#### Document text:
● ● ● ● ●
[GOAL] Fwd: Re: Google Scholar discoverability of repository content
Stevan Harnad
harnad at ecs.soton.ac.uk
Fri Feb 17 12:37:11 GMT 2012
Important feedback from Tim Brody, one of the developers of EPrints:
Begin forwarded message:
> From: Tim Brody <tdb2 at ecs.soton.ac.uk>
> Date: February 17, 2012 6:33:22 AM EST
> To: eprints-tech at ecs.soton.ac.uk
> Cc: JISC-REPOSITORIES at JISCMAIL.AC.UK
> Subject: [EP-tech] Re: Google Scholar discoverability of repository content
> --------
>
> Hi All,
>
> Here is some specific advice for existing repository administrators from
> Google Scholar:
> http://roar.eprints.org/help/google_scholar.html
>
> As far as I'm aware there isn't anyone running EPrints 2 now, so
> EPrints-based repositories are already (and for a long) the "best in
> class" for Google Scholar.
● ● ● ● ●
#### Exercise requirements:
According to the forwarded email about Google Scholar discoverability of repository content, which repositories are already the "best in class" for Google Scholar?
● ● ● ● ●
DFT results

## CSe2 [P4_2/mnm], under a pressure of 0.5 GPa, starting symmetry P42/mnm
HSE06+D3 results
computed band gap: 2.97 eV

## Na2ScSbS4 [P2/m]
WC results
computed band gap: 1.33 eV

## Cu6Sn [R-3m], under biaxial strain of +2.25% in the (10-10) plane, other dimensions fixed
HSE06 results
computed band gap: 0.00 eV

## CuGa4AlTe8 [P-42m]
B3LYP results
computed band gap: 1.21 eV

## Tl2O, sheet
HSE06 results
computed band gap: 1.47 eV

## Pb4Cd2TeSSe4 [C2], -1.6% (100) biaxial strain
HSE06 results
computed band gap: 0.64 eV

## In2TaNbO8 [P2], +1.2% (010) biaxial strain
HSE06@PBE results
computed band gap: 5.17 eV

## Nb2W4C3N3 [P3m1]
HSE06 results
computed band gap: 0.00 eV

## Nb4MoGa [P4/mcc]
WC results
computed band gap: 0.00 eV

## V11Co [Immm], under uniaxial strain of -2.4% in the [001] direction
HSE06 results
computed band gap: 0.00 eV

## Zr3S2Se2Te2 [P-3m1], -1% biaxial strain in the (0001) plane
HSE06+D3(BJ) results
computed band gap: 0.00 eV

## InSeCl7 [P1]
HSE06+D3(BJ) results
computed band gap: 4.09 eV

## Ni12AlP3 [P4/mmm], +1.6% (100) biaxial strain
optB88-vdW results
computed band gap: 0.00 eV

## KV2S2O [P4/mmm], +0.8% (001) biaxial strain
HSE03 results
computed band gap: 0.00 eV

## PbSn2S3 [P-3m1], keeping the PbSn2Se3 lattice
GW (G0W0@HSE06) results
computed band gap: 0.57 eV

## Na2PbI4 [Imma], Imma ordered phase, 62% dissimilar pairs
HSE06 results
computed band gap: 2.04 eV

## Lu3CuO6 [P-1], uniaxially strained by +3% along [010], zero transverse strain
WC results
computed band gap: 0.43 eV

## Zr2CdAl [P4/mmm], keeping the Zr2ZnAl lattice
HSE06 results
computed band gap: 0.00 eV

## 1T-VS2 [P-3m1], at 3 GPa
PBEsol+DMFT results
computed band gap: 0.00 eV

## BaLiBi [P63/mmc], +3.6% shear strain between [0001] and [1-100]
QSGW results
computed band gap: 1.11 eV

## Hf3Ti2Se7Te3 [P3m1], keeping the Hf3Zr2Se7Te3 lattice
SCAN+rVV10 results
computed band gap: 0.00 eV

## P [R-3m]
DD-r²SCANH results
computed band gap: 4.56 eV
observed: P (orthorhombic black phosphorus (A17), Cmce): band gap 0.28 eV (optical spectroscopy)

## TiPt3S3Te4Se [Cm], under biaxial strain of +2.4% in the (100) plane, other dimensions fixed
LDA results
computed band gap: 0.00 eV

## CdI2, 2D sheet
HSE06 results
computed band gap: 3.48 eV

r²SCAN+rVV10 predicts that KNi2AlO6 (No. 148) has a total magnetic moment per atom of 0.00 μB per atom. DFT (r2SCAN) gives BaAl2Si4 (No. 139) a total magnetic moment per atom of 0.00 μB per atom. DFT (r2SCAN) gives ScHfNb2C4 (No. 160) a total magnetic moment per atom of 0.00 μB per atom. DFT (r2SCAN) predicts that Sr2BN2(N3) (No. 12) has a total magnetic moment per atom of 0.00 μB per atom. DFT (r2SCAN) predicts that TiH3 (Pnnm) has a total magnetic moment per atom of 0.00 μB per atom. DFT (r2SCAN) gives CsCl3 (P4/mmm) a total magnetic moment per atom of 0.00 μB per atom. DFT (r2SCAN) gives GdN (No. 225) a total magnetic moment per atom of 3.50 μB per atom. In the lab, it shows a saturation moment per atom of 3.5 μB. HSEsol predicts that BaYAgSe3 (No. 63) has a total magnetic moment per atom of 0.00 μB per atom. r²SCAN+D4 predicts that YCuTeS (Pnma) has a total magnetic moment per atom of 0.00 μB per atom. DFT (r2SCAN) gives YPtSn (No. 44) a total magnetic moment per atom of 0.00 μB per atom. r²SCAN+rVV10 predicts that NaMn2AgBi2 (No. 99) has a total magnetic moment per atom of 0.00 μB per atom. DFT (r2SCAN) gives Pt5IrO8 (No. 115) (remark: the magnetic order is undecided) a total magnetic moment per atom of 0.07 μB per atom. DFT (r2SCAN) predicts that MnU2O2Se3 (No. 139) has a total magnetic moment per atom of 1.12 μB per atom. DFT (r2SCAN) gives KNb4O6 (No. 123) a total magnetic moment per atom of 0.00 μB per atom. DFT-PBE predicts that Sc2Hf5O13 (No. 12) has a total magnetic moment per atom of 0.00 μB per atom. DFT (r2SCAN) gives Ta7Ni16Be6 (No. 225) a total magnetic moment per atom of 0.00 μB per atom.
● ● ● ● ●
#### Expected answer:
EPrints-based repositories.